50:30 What I have learned about life so far?
Time is valuable. Take the time to notice the little things, even in the midst of the chaos years.
Today I am enjoying watching the leaves fall. Something I can do even while indoors, as long as I take the time to stop and look out of the windows as I putter from room to room doing a little of this and a little of that, never making huge dents in the accumulated tasks I have before me, but rather taking little baby bites out of everything. What a mess I am making, but hopefully the randomness will keep me focused on the unfinishedness of it all. Linear thinking and task management have never been my forte.
But really time is not what I value most, rather just my current enjoyment of the day. For the older I get it becomes more and more apparent how much I don’t know. Besides, nothing really changes, ideas just cycle in and out of fashion. And spending my life striving to keep up would be a vain pursuit for sure and certain.

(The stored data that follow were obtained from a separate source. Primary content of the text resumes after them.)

compound; symmetry; system; experiment; theory; remark; volume [A^3/atom]
monoclinic ScTlSeS; P2/m; 1/1 superlattice; -; DFT (PBE); -; 25.2
rhombohedral Sn₂SeTe; R3̄m; -; -; DFT (PBEsol); -; 28.6
MoWB4; P-6m2; 2 + 2 superlattice; -; DFT (PBEsol); -; 9.1
TaNbCN; Pmm2; 2 + 2 superlattice; -; MACE-MPA-0 (machine-learned potential); -; 11.3
tetragonal Pb₂Sn₂Se₂TeS; P4/mmm; 2/2 superlattice; -; SevenNet-l3i5 (machine-learned potential); -; 29.6
trigonal Zn₂SeS; P3m1; 4/4 superlattice; -; PBE+D3(BJ); -; 21.0
tetragonal Cd₂MgZnO₄; P4̄m2; 2/2 superlattice; -; DFT (PBEsol); -; 13.8
hexagonal MoN; P6₃/mmc; -; MoN (P63mc): volume = 10.01 Å³/atom (diffraction); r2SCAN meta-GGA; -; 10.0
CoIr; P-3m1; 3 + 3 superlattice; -; DFT (PBE); -; 13.0
tetragonal Co₂NiPtCu₄; P4mm; 1/1 superlattice; -; DFT (PBE); -; 12.2
trigonal WMoSe₂S₂; P3m1; 4/4 superlattice; -; rev-vdW-DF2; -; 19.3
rhombohedral Li₂TaNbO₆; R3; 2/2 superlattice; -; DFT (PBEsol); -; 10.5
triclinic Al₂Ga₂N₂PAs; P1; 2/2 superlattice; -; MACE-MPA-0 (machine-learned potential); -; 16.0
monoclinic ZrSnGeSiO₈; Pm; 2/2 superlattice; -; DFT (PBEsol); -; 10.5
trigonal Hg₂MgZnS₄; P3m1; 1/1 superlattice; -; DFT (PBEsol); -; 23.1
tetragonal La₂MnCoGe₂; P4̄m2; -; -; DFT (PBEsol); doubtful; 20.1
NiPdAgSn; P4/mmm; 2 + 2 superlattice; -; DFT (PBE); -; 16.2
layered hexagonal AlN; P6₃/mmc; -; AlN (P63mc): volume = 10.43 Å³/atom (diffraction); DFT (PBEsol); -; 9.8
monoclinic Fe₂MnNiB₄; Pm; 1/1 superlattice; -; DFT (PBEsol); -; 7.9
monoclinic Co₂Cu₂AlGaAs₂; Pm; 1/1 superlattice; -; DFT (PBE); -; 14.1
Pd2SiGe; P21/c; 2 + 2 superlattice; -; PET-OMAD-S (machine-learned potential); -; 15.2
MgCdZn2S4; P3m1; 2 + 2 superlattice; -; DFT (PBEsol); -; 21.3
In2AlGaP4; P-4m2; 2 + 2 superlattice; -; DFT (PBEsol); -; 22.7
monoclinic TaWGeSi₃; Cm; -; -; PET-MAD-S 1.6 (machine-learned potential); -; 14.3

However, I would not want to squander the intellect the Lord has provided. I do read and study and dive deeply into the topics that matter to me. One of them being how to better love and serve my Lord with all my heart, all my strength and all my mind, and love my neighbor as myself. The necessary ingredients for joy inexpressible.
Thankfully in this I have found something that I can never complete, never accomplish, it will never be finished. For I will never be able to understand and know the mind or nature of God, but studying with Him teaches me about life, love, and myself, and this is more valuable than anything I have ever known, and not known, simultaneously. I am focused and drawn by the inability to know Him without Him. It’s not of myself.
This is not to say that trying to know the nature of God is a pointless fruitless task. Not at all, striving to know God is what makes life worth living; all else is fleeting, dust in the wind.
Hum…..not a single word of this post is what I sat down to write, I am not sure to where the original thoughts vanished, or why I let them go.
I will end this ramble with a link to a post I read this morning to which my mind keeps wandering. It articulates what I cannot.
Oh, the depth of the riches both of the wisdom and knowledge of God! How unsearchable are His judgments and His ways past finding out!
“For who has known the mind of the Lord?
Or who has become His counselor?”
“Or who has first given to Him
And it shall be repaid to him?”
For of Him and through Him and to Him are all things, to whom be glory forever. Amen.